Use a telescope to view the Sun, but ONLY when it is equipped with an appropriate and safe solar filter, or by projecting the Sun’s image onto a screen or sheet of white paper. Do not look directly at the Sun! Looking at the Sun causes blindness. Do you see any sunspots? If so, sketch their appearance. Can you distinguish between the umbrae and penumbrae of the sunspots? Can you see limb darkening? Can you see granulation?

Question 10.37

If you have access to a telescope equipped with a special Hα filter, specifically designed for viewing the Sun safely at the color of the Balmer-alpha hydrogen spectral line, use this instrument to examine the solar surface. How does the filtered appearance of the Sun differ from that in white light (see Question 36)? What do sunspots look like in H_α? Can you see any prominences? Can you see any filaments? Are the filaments in the H_α image close to any sunspots seen in white light?

Question 10.38

Use Starry Night™ to measure the Sun’s rotation. Select Favourites > Explorations > Solar Rotation to display the Sun as seen from about 0.008 AU above its surface, well inside the orbit of Mercury. Use the Time controls to stop the Sun’s rotation at a time when a line of longitude on the Sun makes a straight line between the solar poles, preferably a line crossing a recognizable solar feature. Note the date and time. Run time forward and adjust the date and time to place this selected meridian in this position again. (a) What is the rotation rate of the Sun as shown in Starry Night™? Note that this demonstration does not show one important feature of the Sun, namely its differential rotation, where the equator of this fluid body rotates faster than the polar regions. (b) To which region of the Sun does your measured rotation rate refer? It is this differential rotation that is thought to generate the magnetic fields and active regions that make the Sun an active star. Occasional emission of high-energy particles from these active regions can disturb the Earth’s environment and disrupt electrical transmission systems. Examine this image of the Sun and compare it to real images seen in textbooks, the Internet, or from the links in the Solar Images layer in the LiveSky pane. (c) In particular, how does the distribution of sunspots and active regions on this image compare to the distribution of these regions on the real sun?

Question 10.39

Use the Starry Night™ program to examine simulations of various features that appear on the surface of the Sun. Select Favourites > Explorations > Solar Surface to show a simulated view of the visible surface of the Sun as it might appear from a spacecraft. Stop Time Flow and use the location scroller to examine this surface. (a) Which layer of the Sun’s atmosphere is shown in this part of the simulation? (b) List the different features that are visible in this view of the Sun’s surface. Click and hold the Decrease current elevation button in the toolbar to move to a location on the surface of the Sun, from which you can look out into the chromosphere. (The Viewing Location panel will indicate the location on the Sun’s surface.) This simulated view of the chromosphere is at the color of the wavelength of the Balmer-alpha spectral line of hydrogen.
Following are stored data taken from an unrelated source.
[r2SCAN] antimony oxysulfide (Sb2OS2) [Cmc21], (100) face, thickness t = 3.9 Å: surface energy = 0.18 J/m2
[r2SCAN] pyrite-type magnesium peroxide: computed widest gap near the Fermi level = 4.692 eV, computed gap between filled and empty levels = 4.692 eV [experiment: MgO2 (Pa-3): optical gap = 4.41 eV (nanostructure, UV-Vis absorption)]
[r2SCAN-L] Cu6 Ta1 Te8 V1 [P-4m2]: computed widest gap near the Fermi level = 0.767 eV, computed gap between filled and empty levels = 0.767 eV
[r2SCAN] delafossite copper aluminum oxide [R-3m], Se_Al center, 1 in every 7 substituted: substitution energy = 10.54 eV
[r2SCAN] As1 Au1 Bi2 [R3m], Sn_Bi center (site 1 of 2), with 7.14% tin: density of states within about 0.4 eV of the Fermi level = 0.424 states/eV per atom
[PBEsol] Nb2RuCo3 [R-3m]: density of states within about 0.4 eV of the Fermi level = 1.453 states/eV per atom
[PET-OMat-S (machine-learned potential)] N2 Y1 Zr1 [P4/mmm]: lowest optical phonon at the zone centre (negative if imaginary) = 195.7 cm⁻¹
[PBEsol] Au1 Na1 Se2 [P21/c], V_Au[0] center, 32-atom simulation cell (remark: doubtful: the moment doesn't fit the electron count, so bands are partly filled on this k-mesh): computed widest gap near the Fermi level = 0.598 eV, computed gap between filled and empty levels = 0.000 eV
[r2SCAN] silver metavanadate (AgVO3) [P1], Zn_Ag center (site 2 of 4), 1 in every 8 substituted: computed widest gap near the Fermi level = 1.181 eV, computed gap between filled and empty levels = 0.409 eV
[MACE-MPA-0 (machine-learned potential)] CdGeTeO6 [P312]: lowest optical phonon at the zone centre (negative if imaginary) = 118.2 cm⁻¹
[LDA] AgCd [Pm-3m], (110) surface, 9.4 Å film (remark: doubtful): density of states within about 0.2 eV of the Fermi level = 0.308 states/eV per atom
[PBEsol] Cs3 Po1 Se1 [P-6], As_Po center (site 2 of 2), 1 in every 6 substituted: substitution energy = 2.46 eV
[PBEsol] P1 Pt1 Y1 [P-6m2], (11-20) face, thickness t = 8.2 Å: work function = 4.02 eV
[HSE06] Pd3 V1 [Pm-3m] (remark: doubtful: the average over energy may be far from the value at the Fermi level itself, and can even change the other way): density of states within about 0.4 eV of the Fermi level = 0.773 states/eV per atom, spin polarisation near the Fermi level = 34.67 %
[r2SCAN] ordered Ba0.5Sr0.5Mg2 [F-43m]: lattice constant a = 9.233 Å
[r2SCAN] Ag2 Al4 Cu3 Ti1 [Cm], Li_Ag center (13-fold site), 1 in every 6 substituted: density of states within about 0.4 eV of the Fermi level = 0.466 states/eV per atom
[HSE06] Al2 Au1 Ca1 [Cmcm], (001) face, thickness t = 3.5 Å (remark: doubtful: it includes the strain energy of another functional's geometry): surface energy = 1.29 J/m2
[BEEF-vdW] Ge3 Mo5 [C2/c], Re_Mo center (6-fold site), 1 in every 20 substituted: density of states within about 0.4 eV of the Fermi level = 0.753 states/eV per atom
[r2SCAN] Ti2Nb3N5 [C2/m], (001) surface, 9.7 Å film: work function = 3.14 eV
[r2SCAN] Ge2 Rh5 Si1 [Pmc21]: density = 10.26 g/cm³, mean distance to the nearest neighbour = 2.404 Å, lattice constant a = 3.902 Å, lattice constant b = 5.450 Å, lattice constant c = 10.47 Å, mean distance from Si to its 6 nearest neighbours = 2.464 Å
[PBEsol] perovskite thulium manganite, (001) face, thickness t = 5.2 Å: mean distance to the nearest neighbour = 1.943 Å, distance between the film's outermost nuclei = 4.274 Å, shortest distance between two atoms = 1.808 Å
[r2SCAN] WNiAl [Cmmm]: volume = 13.5 Å³/atom
[LDA] Cd2 Se3 Zn1 [P31m], Te_Se center (next to 3 Cd and 1 Zn), 1 in every 18 substituted (remark: doubtful: it includes the strain energy of another functional's geometry): substitution energy = 0.64 eV
[PET-OMAD-S (machine-learned potential)] Cu1 Pd7 [Fm-3m], V_Cu[0] center, 32-atom cell, Pd-rich growth conditions: formation energy = 1.26 eV
[r2SCAN] Pd2AuSn4 [R-3m], (10-11) surface, 3.7 Å film: surface energy = 0.68 J/m2
[HSE06] ThCdNAs [R-3m], C substituting for N, 1 in 8 (remark: doubtful: it includes the strain energy of another functional's geometry): substitution energy = 3.90 eV
[MS-PBEl] Cs1 F7 Sc2 [Cmmm], F_i[0] center, 30-atom cell, μ_i = μ_i(pure element) (remark: doubtful: it includes the strain energy of another functional's geometry): formation energy = 0.54 eV
[r2SCAN] WMo2Ge6 [Immm], (010) surface, 16.4 Å film: mean distance to the nearest neighbour = 2.656 Å, distance between the film's outermost nuclei = 14.93 Å, shortest distance between two atoms = 2.622 Å
[HSEsol] rhombohedral trinickel diselenide [R32], (10-10) face, thickness t = 6.9 Å: density of states within about 0.2 eV of the Fermi level = 0.281 states/eV per atom
[HSE06] strontium titanate (SrTiO3) [P21/m], (010) face, thickness t = 3.8 Å: mean distance to the nearest neighbour = 1.878 Å, distance between the film's outermost nuclei = 2.224 Å, shortest distance between two atoms = 1.713 Å
[r2SCAN] Ba1 Ca2 Pt1 Sr1 [P2/m], Zr_Ca center, 1 in every 12 substituted: lattice constant a = 5.696 Å, lattice constant b = 5.790 Å, lattice constant c = 6.025 Å, mean distance from the doped site to its 2 nearest neighbours = 2.639 Å, change in volume per atom = -1.553 %
[optB88-vdW] Cd1 In3 Ir2 Sr4 [Cm]: density of states within about 0.4 eV of the Fermi level = 0.647 states/eV per atom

The opacity of the gas at this wavelength means that you can see the structure of the hot chromosphere that lies above the visible surface. Use the hand tool or cursor keys to change the gaze direction to view different features of the Sun, zooming in when necessary for a closer look at features on the horizon. (c) Provide a detailed description of the various features visible in this simulation of the Sun’s surface. You can see current solar images from both ground and spacebased solar telescopes by opening the LiveSky pane if you have an Internet connection on your computer.